Exercise prompt
In the records below, find the line with "Ge 0.622 6.455 -6.348" and the line with "Relaxed structures: CaCd"; return exactly those lines and every line between them.

▬▬▬

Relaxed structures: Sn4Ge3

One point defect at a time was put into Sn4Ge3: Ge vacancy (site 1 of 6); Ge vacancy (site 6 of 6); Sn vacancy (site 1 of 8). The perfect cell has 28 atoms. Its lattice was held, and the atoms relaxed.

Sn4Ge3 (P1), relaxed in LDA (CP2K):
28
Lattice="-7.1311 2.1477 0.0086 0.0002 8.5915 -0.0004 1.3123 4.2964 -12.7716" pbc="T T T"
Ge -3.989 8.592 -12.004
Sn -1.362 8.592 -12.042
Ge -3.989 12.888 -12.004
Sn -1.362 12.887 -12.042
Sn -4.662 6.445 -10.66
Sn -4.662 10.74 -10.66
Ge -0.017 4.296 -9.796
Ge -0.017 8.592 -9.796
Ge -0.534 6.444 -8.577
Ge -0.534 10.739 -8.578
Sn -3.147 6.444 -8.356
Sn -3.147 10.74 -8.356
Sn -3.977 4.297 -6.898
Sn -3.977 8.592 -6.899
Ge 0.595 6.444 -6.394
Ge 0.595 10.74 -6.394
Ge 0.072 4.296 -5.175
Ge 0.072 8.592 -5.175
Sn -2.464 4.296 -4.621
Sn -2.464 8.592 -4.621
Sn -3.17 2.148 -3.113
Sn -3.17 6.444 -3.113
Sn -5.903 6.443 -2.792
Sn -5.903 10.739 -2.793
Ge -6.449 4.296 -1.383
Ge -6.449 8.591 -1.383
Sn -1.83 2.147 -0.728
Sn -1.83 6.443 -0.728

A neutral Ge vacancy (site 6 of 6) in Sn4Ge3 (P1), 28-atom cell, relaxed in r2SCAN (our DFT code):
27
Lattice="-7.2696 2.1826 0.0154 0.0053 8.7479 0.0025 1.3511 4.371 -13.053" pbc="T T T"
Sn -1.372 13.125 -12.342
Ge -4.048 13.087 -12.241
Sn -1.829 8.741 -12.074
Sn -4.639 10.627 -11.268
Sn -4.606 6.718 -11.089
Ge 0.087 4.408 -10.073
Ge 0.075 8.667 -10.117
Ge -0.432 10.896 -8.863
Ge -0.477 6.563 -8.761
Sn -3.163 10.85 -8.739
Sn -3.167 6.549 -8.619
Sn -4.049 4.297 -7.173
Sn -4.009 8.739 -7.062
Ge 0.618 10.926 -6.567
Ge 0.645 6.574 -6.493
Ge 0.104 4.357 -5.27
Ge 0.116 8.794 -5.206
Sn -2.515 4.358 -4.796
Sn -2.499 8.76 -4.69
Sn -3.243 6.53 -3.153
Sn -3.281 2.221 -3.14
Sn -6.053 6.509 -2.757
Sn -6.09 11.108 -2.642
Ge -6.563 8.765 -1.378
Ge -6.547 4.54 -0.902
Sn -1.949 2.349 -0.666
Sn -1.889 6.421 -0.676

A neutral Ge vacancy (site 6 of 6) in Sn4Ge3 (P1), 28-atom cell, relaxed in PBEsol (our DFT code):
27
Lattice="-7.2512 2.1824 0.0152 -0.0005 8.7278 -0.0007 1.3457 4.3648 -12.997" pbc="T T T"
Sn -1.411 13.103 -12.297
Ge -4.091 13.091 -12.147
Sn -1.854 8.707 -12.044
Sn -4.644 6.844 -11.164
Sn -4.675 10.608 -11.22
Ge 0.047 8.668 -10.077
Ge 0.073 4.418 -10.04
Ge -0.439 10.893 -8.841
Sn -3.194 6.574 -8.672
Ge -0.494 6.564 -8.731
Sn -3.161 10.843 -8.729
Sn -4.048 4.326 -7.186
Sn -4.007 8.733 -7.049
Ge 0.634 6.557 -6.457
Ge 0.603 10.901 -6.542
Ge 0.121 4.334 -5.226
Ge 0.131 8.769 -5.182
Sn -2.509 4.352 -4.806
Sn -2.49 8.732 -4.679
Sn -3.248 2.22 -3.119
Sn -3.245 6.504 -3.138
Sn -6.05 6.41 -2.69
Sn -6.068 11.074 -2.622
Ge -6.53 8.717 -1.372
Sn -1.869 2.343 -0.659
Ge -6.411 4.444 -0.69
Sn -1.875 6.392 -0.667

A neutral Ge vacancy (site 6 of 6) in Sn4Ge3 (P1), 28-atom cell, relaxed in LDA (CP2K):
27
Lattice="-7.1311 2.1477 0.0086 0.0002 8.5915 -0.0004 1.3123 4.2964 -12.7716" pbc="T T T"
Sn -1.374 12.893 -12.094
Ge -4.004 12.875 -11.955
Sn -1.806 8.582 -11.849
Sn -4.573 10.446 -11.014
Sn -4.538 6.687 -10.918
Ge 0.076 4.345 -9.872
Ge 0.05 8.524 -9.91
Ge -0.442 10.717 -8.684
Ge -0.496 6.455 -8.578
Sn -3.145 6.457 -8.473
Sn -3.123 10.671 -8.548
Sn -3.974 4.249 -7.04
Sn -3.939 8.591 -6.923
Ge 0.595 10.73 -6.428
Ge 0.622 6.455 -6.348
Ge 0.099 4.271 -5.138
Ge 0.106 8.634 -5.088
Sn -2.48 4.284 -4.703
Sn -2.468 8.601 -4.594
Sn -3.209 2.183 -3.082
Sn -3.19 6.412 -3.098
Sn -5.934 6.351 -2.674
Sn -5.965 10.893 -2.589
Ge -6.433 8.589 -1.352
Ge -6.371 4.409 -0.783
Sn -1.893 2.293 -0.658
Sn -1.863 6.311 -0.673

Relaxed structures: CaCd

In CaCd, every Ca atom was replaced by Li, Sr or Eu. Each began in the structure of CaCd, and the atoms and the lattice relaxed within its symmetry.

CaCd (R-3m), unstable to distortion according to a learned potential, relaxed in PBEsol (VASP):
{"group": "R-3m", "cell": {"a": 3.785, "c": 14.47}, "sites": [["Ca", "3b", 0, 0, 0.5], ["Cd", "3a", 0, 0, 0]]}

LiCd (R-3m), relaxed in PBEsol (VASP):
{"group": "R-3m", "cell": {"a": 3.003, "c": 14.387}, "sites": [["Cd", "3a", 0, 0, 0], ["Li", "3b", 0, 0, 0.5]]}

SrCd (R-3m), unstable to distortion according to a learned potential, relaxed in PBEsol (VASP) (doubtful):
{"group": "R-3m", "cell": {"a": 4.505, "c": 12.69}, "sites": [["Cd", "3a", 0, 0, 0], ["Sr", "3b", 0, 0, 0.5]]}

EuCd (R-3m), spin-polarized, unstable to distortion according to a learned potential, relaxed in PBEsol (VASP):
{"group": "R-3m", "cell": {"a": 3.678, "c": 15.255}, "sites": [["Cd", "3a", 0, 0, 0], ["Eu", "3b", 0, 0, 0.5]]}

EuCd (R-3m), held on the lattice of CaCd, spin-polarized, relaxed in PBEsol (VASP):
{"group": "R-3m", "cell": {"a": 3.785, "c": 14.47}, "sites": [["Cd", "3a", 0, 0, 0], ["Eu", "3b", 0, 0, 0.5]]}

▬▬▬

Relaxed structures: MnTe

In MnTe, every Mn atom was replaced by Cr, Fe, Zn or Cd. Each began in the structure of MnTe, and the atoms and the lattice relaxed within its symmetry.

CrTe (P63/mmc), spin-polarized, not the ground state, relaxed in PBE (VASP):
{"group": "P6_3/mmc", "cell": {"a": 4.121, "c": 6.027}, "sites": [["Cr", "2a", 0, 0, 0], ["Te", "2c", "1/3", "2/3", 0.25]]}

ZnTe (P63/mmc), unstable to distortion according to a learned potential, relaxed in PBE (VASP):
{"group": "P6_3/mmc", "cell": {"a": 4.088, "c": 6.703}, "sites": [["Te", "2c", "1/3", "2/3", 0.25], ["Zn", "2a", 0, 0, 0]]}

▬▬▬

Reply
Ge 0.622 6.455 -6.348
Ge 0.099 4.271 -5.138
Ge 0.106 8.634 -5.088
Sn -2.48 4.284 -4.703
Sn -2.468 8.601 -4.594
Sn -3.209 2.183 -3.082
Sn -3.19 6.412 -3.098
Sn -5.934 6.351 -2.674
Sn -5.965 10.893 -2.589
Ge -6.433 8.589 -1.352
Ge -6.371 4.409 -0.783
Sn -1.893 2.293 -0.658
Sn -1.863 6.311 -0.673

Relaxed structures: CaCd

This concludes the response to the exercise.